■ What the task asks
The answer must be every line from the entries below that includes "OMAD".
****************************************
Sc2OsCo2Ga10 (P4/mbm)

The starting structure is that of Er2Os3Ga10 (P4/mbm), with the Os on one of its sites replaced by Co, and Er replaced by Sc.

Method
VASP relaxed the atoms and the lattice in PBE, with PBE PAW potentials (Sc_sv, Co, Ga_d, Os), a 520 eV cutoff, Gaussian smearing of 0.1 eV and 3×3×4 k-points along the computed cell's own vectors. The spins are collinear and spin–orbit coupling is left out, so no moment has an orbital part. An atom's moment is the part within a sphere round it, so the atoms' moments needn't add up to the cell's.

Computing times, on virtual CPUs of a shared Intel Xeon server
Method | k-points | Work | Runs | Total CPU time
PBE (VASP) | 3×3×4 | 1 cell of 30 atoms, relaxed | 4 | 8.2 h
A total includes any relaxation, mostly from another method's geometry, and further runs for band edges, spin states, other properties or references, whose cells and meshes can differ.

The PBE formation energy is against the pure elements, each relaxed by the same method, and has no fitted corrections. In a test on known compounds, such values lay typically 0.05 eV per atom from measured enthalpies, and over 0.18 in one case of ten. It doesn't show whether the crystal is stable against other compounds.

Results
Property | Method and value
Net spin moment of the 30-atom cell | PBE gives 0.00 μB
Formation energy | PBE gives −0.399 eV/atom
Volume | PBE gives 15.67 Å³ per atom

In PBE the state given has no atom with a moment of 0.1 μB or more, and no gap or one of under 0.1 eV. Its spins started with sizes of 2.5 μB on Co. The crystal was first relaxed from a start with parallel spins, and two other patterns of signs were then tried at that geometry. Both ended with much the same moments as the first. An order that wasn't tried may lie lower. The relaxation kept the symmetry of the atoms and their starting spins. Any distortions of under 0.02 Å were then averaged out.

Structure
The crystal is tetragonal (P4/mbm). Its 30-atom cell in POSCAR format:
Sc2OsCo2Ga10
1.0
8.6139 0 0
0 8.6139 0
0 0 6.3369
Sc Co Ga Os
4 4 20 2
Direct
0.6772 0.1772 0
0.3228 0.8228 0
0.8228 0.6772 0
0.1772 0.3228 0
0.6758 0.1758 0.5
0.8242 0.6758 0.5
0.1758 0.3242 0.5
0.3242 0.8242 0.5
0.9322 0.2087 0.2912
0.7087 0.4322 0.2912
0.5 0 0.2892
0.5678 0.7087 0.7088
0.2913 0.5678 0.7088
0.7913 0.9322 0.2912
0.9322 0.2087 0.7088
0.2913 0.5678 0.2912
0.0678 0.7913 0.2912
0.7087 0.4322 0.7088
0.4322 0.2913 0.7088
0.0678 0.7913 0.7088
0.2087 0.0678 0.7088
0.7913 0.9322 0.7088
0.2087 0.0678 0.2912
0 0.5 0.7108
0 0.5 0.2892
0.5678 0.7087 0.2912
0.4322 0.2913 0.2912
0.5 0 0.7108
0 0 0
0.5 0.5 0

Spin moments in μB, in the same order of atoms:
PBE: 0.00 0.00 0.00 0.00 0.00 0.00 0.00 0.00 0.00 0.00 0.00 0.00 0.00 0.00 0.00 0.00 0.00 0.00 0.00 0.00 0.00 0.00 0.00 0.00 0.00 0.00 0.00 0.00 0.00 0.00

Crystal record: HfCrGa4 (Pmmm)

HfCrGa4 was modelled from HfVGa4 (Pmmm; itself made from HfB2 by substitution) by replacing V by Cr.

How was it computed?
PBE: plane-wave DFT (GPAW), gave the structure
PET-OMat-S: machine-learned potential, relaxed for itself

Computing times, on virtual CPUs of a shared server
Method | k-points | One run
PBE (GPAW) | 9×12×4 | 2.5 min on 4 CPUs
PET-OMat-S | n/a | under 1 s on 1 CPU
One run is the wall time to compute the 6-atom cell from scratch, at fixed geometry with those k-points, plus any analysis of its bands, orbitals and charges, which differs between methods.

The density of states is a broadened average over interpolated bands, and can be 20% or more from the value at the Fermi level itself. Bulk HfCrGa4 was computed with parallel spins. At its relaxed geometry under PBE, the lower of two antiparallel starts ends about 35 meV per magnetic atom higher, and no other order was tried.

Where are the atoms?
The crystal is orthorhombic (Pmmm). Its primitive cell in JSON:
{"lattice_angstrom": [[4.205, 0.0, 0.0], [0.0, 2.9671, 0.0], [0.0, 0.0, 8.1509]], "species": ["Cr", "Ga", "Ga", "Ga", "Ga", "Hf"], "fractional": [[0.0, 0.0, 0.0], [0.5, 0.5, 0.1563], [0.0, 0.5, 0.3291], [0.0, 0.5, 0.6709], [0.5, 0.5, 0.8437], [0.5, 0.0, 0.5]]}

What does the calculation predict?
Property | PBE | PET-OMat-S
Formation energy (eV/atom) | −0.058 | −0.044
Spin moment per atom (μB) | 0.56 | n/a
Volume per atom (Å³) | 16.95 | 16.67
Bulk modulus (GPa) | n/a | 79
Density of states at E_F (states/eV per atom) | 0.40 | n/a

It has no band gap in PBE, and the states at the Fermi level are mainly Cr d and Hf d.

What is known of its stability?
At 0 K, PET-OMat-S finds no imaginary vibration in a supercell of 48 atoms.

Crystal record: Cs2TiBrI5 (I4mm)

Cs2TiBrI5 was modelled from Cs2SnBrI5 (I4mm; itself made from Cs2SnI6 by substitution) by replacing Sn by Ti.

We optimised the atoms and lattice with plane-wave LDA, keeping the symmetry. We then ran the hybrid HSEsol on the result. For comparison we relaxed it with the machine-learned potential PET-OMAD-S.

Computing times, on virtual CPUs of a shared Intel Xeon (Granite Rapids) server
Method | k-points | One run
LDA | 6×6×6 | 3.9 min on 1 CPU
HSEsol | 3×3×3 | 3.4 min on 2 CPUs
PET-OMAD-S | n/a | under 1 s on 1 CPU
One run is the wall time to compute the 9-atom cell from scratch, at fixed geometry with those k-points, plus any analysis of its bands, orbitals and charges, which differs between methods.

Spin-orbit coupling is left out of the properties listed below, though the crystal holds I. The formation energy's elemental references include the Br2 molecule and the I2 molecule.

Property | LDA | HSEsol | PET-OMAD-S
Band gap (eV) | 0.58 | 1.56 | n/a
Formation energy (eV/atom) | −1.563 | n/a | −1.357
Volume per atom (Å³) | 36.52 | n/a | 39.30
Bulk modulus (GPa) | 17 | n/a | 12
Shear modulus (GPa) | 8 | n/a | 7
Highest TO phonon at Γ (cm⁻¹) | 241 | n/a | 238

In LDA the gap is indirect; the valence edge is mainly I p; the conduction edge is mainly Ti d.

At 0 K, LDA finds no imaginary vibration at the zone centre.

The crystal is tetragonal (I4mm). Its primitive cell in extended XYZ format, in Å:
9
Lattice="-3.8893 3.8893 5.4324 3.8893 -3.8893 5.4324 3.8893 3.8893 -5.4324" pbc="T T T"
Br 0 0 8.334
Ti 0 0 10.786
I -1.966 1.966 5.425
I 1.966 -1.966 5.425
I 0 0 2.651
I 1.923 1.923 -0.008
I 1.966 1.966 5.425
Cs 3.889 0 2.711
Cs 0 3.889 2.711

Ti has 1 Br at 2.45 and 5 I at 2.72 to 2.73 Å.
****************************************
■ The completed task
We optimised the atoms and lattice with plane-wave LDA, keeping the symmetry. We then ran the hybrid HSEsol on the result. For comparison we relaxed it with the machine-learned potential PET-OMAD-S.
PET-OMAD-S | n/a | under 1 s on 1 CPU
Property | LDA | HSEsol | PET-OMAD-S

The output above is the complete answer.